Numerical simulation of heat transfer during the solidification of pure iron in sand and mullite molds

Many complex phenomena favoring the solidification of metal that occur during the casting process, such as cast metal flow, thermal gradient and heat transfer between the cast metal and the mold. The grain size and mechanical properties of cast metal are defined by both these phenomena, and by the geometrical characteristics and thermo-physical properties of the metal and the mold. Heat loss from the mold to the environment through convection can also affect the mechanical properties of cast metal. In this study reported, two-dimensional numerical simulations were made of pure iron solidification in industrial AI 50/60 AFS greensand and mullite molds, using the finite element technique and the ANSYS software program.

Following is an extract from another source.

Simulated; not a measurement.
{"formula": "Ti2RhAu6", "space_group": "C2/m", "property": "relaxed structure and formation energy", "method": {"name": "r²SCAN", "program": "our DFT code", "known_error": "On alloys and other crystals with few anions or none in our tests, it missed measured formation enthalpies by 0.05 eV per atom and volumes by 1.5% on average. Its competing phases and elements may have used any of our builds. Put on one zero, their energies agreed within 0.13 meV per atom in nine of ten, but about one magnetic run in fifty ended in another state."}, "notes": ["A learned potential took the relaxation's first steps, and DFT finished it. No distortion of lower symmetry was looked for, except any that an order of spins or orbitals brings, so the crystal may be unstable against one.", "The values with spin–orbit coupling rest on a further run, with no atom moved and the spins started along c. All the others leave it out. In our tests on six compounds, our DFT code and VASP differed by 0.01 eV per atom on average in the coupling's effect on the formation energy.", "The hull is built from a list of measured and predicted phases of these elements, in the same method. Most of those were relaxed by a learned potential and then loosely by DFT, which in a few left the potential's cell as it was.", "In our tests the cohesive energies of 22 transition metals missed by 0.4 eV per atom on average, and a compound carries its elements' errors in proportion.", "The states at the Fermi level are averaged over about 0.1 eV.", "A label such as Au1 counts that element's sites, in the structure's order.", "The formation energy is relative to ω-Ti (lower in r²SCAN than its usual form), fcc Rh and fcc Au.", "Our list of phases has no other structure of this formula, so none was compared."], "caution": "Some of these results are doubtful; see the notes after them.", "values": {"formation_energy_eV_per_atom": -0.339, "energy_above_hull_meV_per_atom": 53, "cohesive_energy_eV_per_atom": 4.27, "band_gap_eV": 0.0, "states_at_fermi_level_per_eV_per_atom": 0.47, "unenhanced_sommerfeld_coefficient_mJ_per_K2_per_mol_of_atoms": 1.12, "density_g_per_cm3": 15.38, "volume_Å3_per_atom": 16.56, "magnetic_order": "ferromagnetic", "kind_of_order_is_decided_in_this_method": false, "net_moment_μB_per_formula_unit": 0.12, "formation_energy_with_spin_orbit_eV_per_atom": -0.365, "band_gap_with_spin_orbit_eV": 0.0, "states_at_fermi_level_with_spin_orbit_per_eV_per_atom": 0.46, "dimensions_of_bonding": 3, "is_polar": false, "nearest_neighbours_Å": {"Ti–Rh": 2.67, "Au–Au": 2.71, "Ti–Au": 2.76}, "neighbours": {"Ti": "2 Rh at 2.67 Å, 9 Au at 2.76 to 3.01 Å and 1 Ti at 3.34 Å", "Rh": "4 Ti at 2.67 Å and 8 Au (4 at 2.80, 2 at 2.88 and 2 at 2.98 Å) [cuboctahedron]", "Au1": "7 Au at 2.71 to 3.06 Å, 4 Ti (2 at 2.83 and 2 at 2.90 Å) and 1 Rh at 2.98 Å [cuboctahedron]", "Au2": "8 Au at 2.77 to 3.09 Å, 3 Ti (2 at 2.77 and 1 at 3.01 Å) and 1 Rh at 2.88 Å [cuboctahedron]", "Au3": "2 Ti at 2.76 and 2.81 Å, 2 Rh at 2.80 Å and 8 Au at 2.82 to 3.09 Å [cuboctahedron]"}, "shortest_distances_of_other_pairs_Å": {"Rh–Rh": 3.79}, "lowest_mixture_of_other_formulas": [{"formula": "TiAu4", "space_group": "I4/m", "share_of_atoms": 0.556, "formation_energy_eV_per_atom": -0.305, "structure_is_from": "the Materials Project"}, {"formula": "TiRhAu2", "space_group": "P4/nmm", "share_of_atoms": 0.444, "formation_energy_eV_per_atom": -0.501, "structure_is_from": "Alexandria"}], "energy_above_that_mixture_meV_per_atom": 53}, "structure": {"cell": {"a": 12.732, "b": 3.793, "c": 6.602, "beta": 110.77}, "sites": [["Ti", "4i", 0.4451, 0, 0.6949], ["Rh", "2a", 0, 0, 0], ["Au", "4i", 0.1026, 0, 0.659], ["Au", "4i", 0.2189, 0, 0.3361], ["Au", "4i", 0.3392, 0, 0.0028]], "relaxed_in": "r²SCAN", "before_relaxation": {"source": "a calculated one from the Alexandria database", "space_group": "C2/m", "cell": {"a": 12.818, "b": 3.836, "c": 6.642, "beta": 110.48}, "sites": [["Ti", "4i", 0.4455, 0, 0.6948], ["Rh", "2a", 0, 0, 0], ["Au", "4i", 0.1028, 0, 0.6581], ["Au", "4i", 0.2187, 0, 0.3359], ["Au", "4i", 0.3389, 0, 0.0029]]}}, "notes_on_the_results": {"notes": ["Its moments are too faint for the states to be ranked, so the kind of order isn't decided.", "DFT often gives a metal weak moments that the real one lacks, so this one's may not be real."]}, "run_times": {"relaxation_and_ground_state": ["The learned potential PET-MAD, first guess at the structure, which DFT may not use (9 atoms): 9 s on 4 vCPUs (Intel Xeon).", "Our DFT code, r²SCAN single point, 2 runs (9 atoms): 14 s (243 k-points, light settings) and 17 s (72 k-points, spin-polarised) on 4 vCPUs (AMD EPYC).", "Our DFT code, r²SCAN single point, 12 runs (spin-polarised): from 8 s (9 atoms, 243 k-points, light settings) to 69 s (18 atoms, 120 k-points, light settings) on 16 vCPUs (AMD EPYC), summing to 4.8 min.", "Our DFT code, r²SCAN relaxation, 2 runs (9 atoms, 270 k-points, spin-polarised, 5 steps): 25 to 26 s each on 16 vCPUs (AMD EPYC).", "Our DFT code, r²SCAN single point with band energies (9 atoms, 648 k-points, bands at 424 k-points, spin-polarised): 38 s on 16 vCPUs (AMD EPYC).", "Our DFT code, r²SCAN single point with density of states, 2 runs (9 atoms, 135 k-points, 1,080-point k-mesh for the density of states, spin-polarised): 25 to 30 s each on 16 vCPUs (AMD EPYC).", "Our DFT code, r²SCAN+SOC single point with density of states (9 atoms, 135 k-points, 1,080-point k-mesh for the density of states): 64 s on 16 vCPUs (AMD EPYC).", "Together these used 2.3 vCPU-hours."]}}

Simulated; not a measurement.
{"formula": "CeRhIn5", "space_group": "P4/mmm", "property": "relaxed structure and formation energy", "method": {"name": "r²SCAN", "program": "dft", "known_error": "On alloys and other crystals with few anions or none in our tests, it missed measured formation enthalpies by 0.05 eV per atom and volumes by 1.5% on average."}, "notes": ["A learned potential took the relaxation's first steps, and DFT finished it. No distortion of lower symmetry was looked for, except any that an order of spins or orbitals brings, so the crystal may be unstable against one.", "The hull is built from a list of measured and predicted phases of these elements, in the same method. Most of those were relaxed by a learned potential and then loosely by DFT, which in a few left the potential's cell as it was.", "In our tests the cohesive energies of 22 transition metals missed by 0.4 eV per atom on average, and a compound carries its elements' errors in proportion.", "The states at the Fermi level are averaged over about 0.1 eV.", "A label such as In1 counts that element's sites, in the structure's order.", "The formation energy is relative to fcc Ce, fcc Rh and tetragonal In.", "Our list of phases has no other structure of this formula, so none was compared.", "r²SCAN leaves the 4f electron of trivalent Ce at the Fermi level, which can make an insulator a metal. A partly filled 4f shell has several states in r²SCAN, and a calculation can end in one that is up to 0.1 eV per atom above the lowest.", "r²SCAN can give a metal moments that are too large, or that the real one lacks, and can choose the wrong order.", "The moment on Ce is the spin alone, without the orbital moment, which opposes the spin and is usually larger."], "values": {"formation_energy_eV_per_atom": -0.569, "energy_above_hull_meV_per_atom": 0, "cohesive_energy_eV_per_atom": 3.63, "band_gap_eV": 0.0, "states_at_fermi_level_per_eV_per_atom": 0.49, "unenhanced_sommerfeld_coefficient_mJ_per_K2_per_mol_of_atoms": 1.15, "density_g_per_cm3": 8.21, "volume_Å3_per_atom": 23.62, "magnetic_order": "antiferromagnetic", "kind_of_order_is_decided_in_this_method": true, "net_moment_μB_per_formula_unit": 0.0, "dimensions_of_bonding": 3, "is_polar": false, "nearest_neighbours_Å": {"Rh–In": 2.76, "In–In": 2.94, "Ce–In": 3.28}, "neighbours": {"Ce": "12 In (8 at 3.28 and 4 at 3.31 Å)", "Rh": "8 In at 2.76 Å [cube]", "In1": "8 In at 3.28 Å and 4 Ce at 3.31 Å [cuboctahedron]", "In2": "2 Rh at 2.76 Å, 7 In (1 at 2.94, 2 at 3.28 and 4 at 3.31 Å) and 2 Ce at 3.28 Å"}, "shortest_distances_of_other_pairs_Å": {"Ce–Rh": 3.77}, "lowest_mixture_of_other_formulas": [{"formula": "Ce2RhIn8", "space_group": "P4/mmm", "share_of_atoms": 0.786, "formation_energy_eV_per_atom": -0.568, "structure_is_from": "the Materials Project"}, {"formula": "RhIn3", "space_group": "P4_2/mnm", "share_of_atoms": 0.127, "formation_energy_eV_per_atom": -0.392, "structure_is_from": "the Materials Project"}, {"formula": "Rh5In6", "space_group": "P-3m1", "share_of_atoms": 0.087, "formation_energy_eV_per_atom": -0.512, "structure_is_from": "our own calculations"}], "energy_above_that_mixture_meV_per_atom": -28}, "measured": ["The measured magnetic order of its Ce atoms is antiferromagnetic, helical, k = (1/2, 1/2, 0.297), at 1.4 K, by neutron diffraction, on a single crystal (Bao et al., arXiv:cond-mat/0010196, 2000).", "The measured ordered moment of its Ce atoms is 0.54 μB, at 1.5 K, by neutron diffraction, on a single crystal (Fobes et al., arXiv:1701.05488, 2017). In Ce the orbital moment opposes the spin and is often the larger, so the measured moment can't be compared with a calculated spin, and any nearness of the two is chance.", "The measured Néel temperature of its Ce atoms is 3.8 K, by neutron diffraction, on a single crystal (Bao et al., arXiv:cond-mat/0010196, 2000).", "The measured direction of the moments of its Ce atoms is in the basal plane, at 1.4 K, by neutron diffraction, on a single crystal (Bao et al., arXiv:cond-mat/0010196, 2000).", "The measured bulk modulus is 82.5 GPa, an adiabatic modulus, at room temperature, by resonant ultrasound spectroscopy, on a single crystal (Kumar et al., arXiv:cond-mat/0209005, 2002).", "The measured slope of the bulk modulus with pressure is 5.6, at 295 K, by high-pressure x-ray diffraction, on a powder (Kumar et al., arXiv:cond-mat/0209005, 2002).", "The measured resistivity is 23.08 μΩ cm, in the basal plane, at 300 K, by a four-probe technique, on a single crystal (Park et al., arXiv:0910.2287, 2009).", "The measured Sommerfeld coefficient is about 50 mJ/K² per mole of formula units, in a crystal that orders antiferromagnetically at 3.8 K (quoted by Chen et al., arXiv:cond-mat/0211320, 2002).", "The measured elastic constants are C₁₁ = 146.7 GPa, C₁₂ = 45.8 GPa, C₁₃ = 54 GPa, C₃₃ = 141.4 GPa, C₄₄ = 43.4 GPa and C₆₆ = 41.8 GPa, at room temperature, by resonant ultrasound spectroscopy, on a single crystal (Kumar et al., arXiv:cond-mat/0209005, 2002). In a magnet, the spins and their domains can soften a measured modulus.", "A real order can be non-collinear, or repeat over a longer distance than any of the few arrangements that are calculated.", "An ordered moment that is measured by neutrons includes the orbital part, and in an antiferromagnet is lowered by zero-point fluctuations of the spins, while a calculated one is the spin within a sphere.", "Measured: Sommerfeld coefficient 60 mJ/(K²·mol of atoms) (tetragonal, normal state).", "Measured: Sommerfeld coefficient 7.14 mJ/(K² mol of atoms) (roughly, in a crystal that orders antiferromagnetically at 3.8 K).", "Measured: Sommerfeld coefficient 57.1 mJ/(K²·mol of atoms)."], "structure": {"cell": {"a": 4.686, "c": 7.53}, "sites": [["Ce", "1a", 0, 0, 0], ["Rh", "1b", 0, 0, 0.5], ["In", "1c", 0.5, 0.5, 0], ["In", "4i", 0, 0.5, 0.3051]], "relaxed_in": "r²SCAN", "before_relaxation": {"source": "a calculated one from the Materials Project", "space_group": "P4/mmm", "cell": {"a": 4.696, "c": 7.536}, "sites": [["Ce", "1a", 0, 0, 0], ["Rh", "1b", 0, 0, 0.5], ["In", "1c", 0.5, 0.5, 0], ["In", "4i", 0, 0.5, 0.3048]]}}, "notes_on_the_results": {"notes": ["The relaxed crystal is itself among the listed phases, one from the Materials Project, and the Materials Project or the COD lists a sample in its space group."]}, "run_times": {"relaxation_and_ground_state": ["r²SCAN single point, 8 runs: from 16 s (7 atoms, 75 k-points, spin-polarised) to 7.6 min (14 atoms, 147 k-points, spin-polarised, light settings) on 4 vCPUs (AMD EPYC), summing to 21 min.", "r²SCAN single point, 4 runs (14 atoms, spin-polarised): from 38 s (144 k-points, light settings) to 2.1 min (150 k-points, light settings) on 16 vCPUs (AMD EPYC), summing to 4.7 min.", "r²SCAN relaxation (7 atoms, 256 k-points, spin-polarised, 5 steps): 2.4 min on 16 vCPUs (AMD EPYC).", "r²SCAN single point with band energies, 2 runs (14 atoms, 256 k-points, bands at 70 k-points, spin-polarised): 85 s to 4.1 min each on 16 vCPUs (AMD EPYC).", "Together these used 4.7 vCPU-hours."]}}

For this purpose, the iron's thermo-physical properties were considered dependent with temperature, while for sand and mullite these properties were considered constant, and the convection phenomenon was also considered on the mold's external surface. Metallurgical characteristics, such as the attack zone in the feed head and hot top were not taken into account in this study, since they are irrelevant the behavior of heat transfer of the metal to the mold. Owing to the iron's temperature-dependent thermo-physical properties, this type of problem is of nonlinear characteristic. The results of the heat transfer are shown in 2D, as well as, the thermal flux, the thermal gradient and the convergence curves that control the feasibility of the Newton-Raphson algorithm calculation process. The cooling curves at various points of the solidified specimen, and the heating and cooling curves in the mold were also shown. These results were considered relevant.